Getting Our Eyes Off The Waves & Onto Jesus
Last week some junior highs lead us in worship during our regular Thursday gathering. It was beautiful to see these young hearts on fire for God, using their talents to bring Him glory. These kids know the importance of worship. Sometimes I think they understand worship better than I do. While talking about worship, Pastor Rob simplified it as telling God you think what He’s doing is cool. Maybe that seems too simple, but I found it refreshing. Taking the time to tell God that the morning sunrise was beautiful is worship. Thanking him for allowing you to bump into an old friend at the grocery store, or telling Him you’re glad He’s there with you in the midst of a long day, these things, as small as they are, are all acts of worship. Worship is setting apart the time to tell God what you think, to tell him that you see what He’s doing and you think it’s cool. It’s taking your eyes off the busyness of everyday life and finding God there.
This is something God’s been teaching me a lot about lately. To worship Him when everything is going well is easy, but to worship when things begin to fall apart, that’s a little more difficult. When questions are thrown at me like, “Will you still come to me when your world is falling apart, or “Will you still believe that I am good, even when your situations aren’t?” I’m ashamed to admit that my answer hasn’t always been yes. When situations come along, sometimes I don’t want to fall back on God in worship. I feel discouraged and overwhelmed. At these times my eyes are on my situation, not on my God.
I think of Matthew 14, when Jesus tells Peter to step out of the boat. He does, and guess what, he can walk on the water. His eyes are fixed on Jesus and the impossible takes place. It’s when he begins to look below at the waves that Peter begins to sink. In my life, it’s the times that I take my eyes off Jesus that I feel myself beginning to sink. Worship is getting our eyes off of those waves and onto Jesus.
How about in Act 16 when Paul and Silas are imprisoned? I don’t think I will ever fully understand how Paul and Silas turned to worship after being thrown into prison. I know if I was unjustly tossed into prison I would probably either be curled up in the corner crying, or yelling at God exclaiming, “How dare you let this happen to me!” Really, I wouldn’t be proud of either response. So how is it that Paul and Silas turned to singing instead of screaming? I think they understood that getting upset about it wasn’t going to get them out of jail anyways. Having a pity party wasn’t going to save them. Even though they weren’t where they wanted to be, they still knew that God was in control. They realized that even though their situation was not ideal, God was bigger than Roman soldiers and prison bars.
Circumstances can be bad, but no matter what God is still good. And he works things together for our good. Later on in the story, the prison guard and his family were saved because of Paul and Silas being imprisoned. Sometimes we can’t see that plan in the midst of our pain. But don’t mistake it; God has a plan far better than anything we can see. With that in mind, what can we do when the waves seem to be overwhelming us? We keep our eyes on Jesus. We worship.

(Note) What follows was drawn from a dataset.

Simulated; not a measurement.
{"formula": "Sr3ZrSi2O9", "space_group": "P2_1/c", "property": "elastic stiffness", "method": {"name": "r²SCAN, from the stresses under strains of about 1% with the atoms relaxed, at 0 K", "program": "dft", "known_error": "In our tests of r²SCAN on semiconductors and insulators without moments, the bulk modulus was typically 6% from the measured one (167 crystals), and the shear modulus 4%, mostly too high (57)."}, "notes": ["The constants are the independent ones, in Voigt's notation, with x along a and y in the plane of a and b.", "The first three moduli are a polycrystal's, as Hill's means of Reuss's and Voigt's bounds, and they give the sound speeds and the Debye temperature. The hydrostatic bulk modulus is a single crystal's, in the limit of zero pressure. The minimum conductivity is Cahill's estimate of what vibrations alone would carry in the same solid fully disordered, at high temperature, and isn't the crystal's.", "An elastically stable crystal can still have unstable vibrations.", "The remaining notes are on the crystal's structure and ground state.", "The gap in r²SCAN is typically 20 to 30% too narrow, by our tests."], "values": {"bulk_modulus_GPa": 104, "shear_modulus_GPa": 55.1, "young_modulus_GPa": 141, "poisson_ratio": 0.28, "elastically_stable": true, "elastic_constants_GPa": {"C11": 189, "C12": 60.0, "C13": 73.4, "C22": 176, "C23": 69.2, "C33": 171, "C44": 58.2, "C55": 61.3, "C66": 47.4, "C15": 15.5, "C25": 4.5, "C35": 2.8, "C46": -0.3}, "density_g_per_cm3": 4.27, "hydrostatic_bulk_modulus_GPa": 104, "bulk_modulus_bounds_GPa": [104, 105], "shear_modulus_bounds_GPa": [54.6, 55.6], "universal_anisotropy_index": 0.1, "bulk_over_shear_modulus": 1.89, "young_moduli_along_x_y_z_GPa": [148, 142, 129], "linear_compressibilities_along_x_y_z_per_TPa": [3.08, 3.41, 3.15], "longitudinal_sound_speed_km_per_s": 6.45, "transverse_sound_speed_km_per_s": 3.59, "mean_sound_speed_km_per_s": 4.0, "debye_temperature_K": 490, "minimum_lattice_thermal_conductivity_W_per_m_K": 1.3}, "structure": {"cell": {"a": 7.597, "b": 10.368, "c": 10.943, "beta": 91.24}, "sites": [["Sr", "4e", 0.1182, 0.1594, 0.0804], ["Sr", "4e", 0.3688, 0.0796, 0.3856], ["Sr", "4e", 0.3697, 0.6841, 0.4053], ["Zr", "4e", 0.1192, 0.5582, 0.1122], ["Si", "4e", 0.1679, 0.6271, 0.6897], ["Si", "4e", 0.4069, 0.137, 0.7966], ["O", "4e", 0.0821, 0.5074, 0.7628], ["O", "4e", 0.0889, 0.1104, 0.5078], ["O", "4e", 0.1061, 0.7302, 0.2334], ["O", "4e", 0.1462, 0.6014, 0.5453], ["O", "4e", 0.3147, 0.0051, 0.7486], ["O", "4e", 0.3259, 0.6118, 0.0176], ["O", "4e", 0.359, 0.2368, 0.2154], ["O", "4e", 0.3797, 0.6132, 0.7315], ["O", "4e", 0.3813, 0.1646, 0.9401]], "relaxed_in": "r²SCAN", "starting_structure": "a guess, made by putting other elements into another crystal's structure, and relaxing or resizing it with learned potentials"}, "ground_state": {"method": "r²SCAN", "program": "dft", "energy_above_hull_meV_per_atom": 0, "magnetic_order": "none"}, "run_times": {"this_property": ["r²SCAN relaxation in a fixed cell for the elastic constants, 9 runs (60 atoms, 24 k-points): from 30 s to 2.5 min (both of those: 6 steps) on 16 vCPUs, summing to 13 min."]}}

“Though the fig tree does not bud and there are no grapes on the vines, though the olive crop fails and the fields produce no food, though there are no sheep in the pen and no cattle in the stalls, yet I will rejoice in the Lord, I will be joyful in God my Savior” – Habakkuk 3:17-18
When dreams die or sickness invades, when the trees aren’t budding and the crops are failing, I pray that it would always be the fallback position of my heart to turn to God, look into his eyes and say, “yet I will rejoice in the Lord”.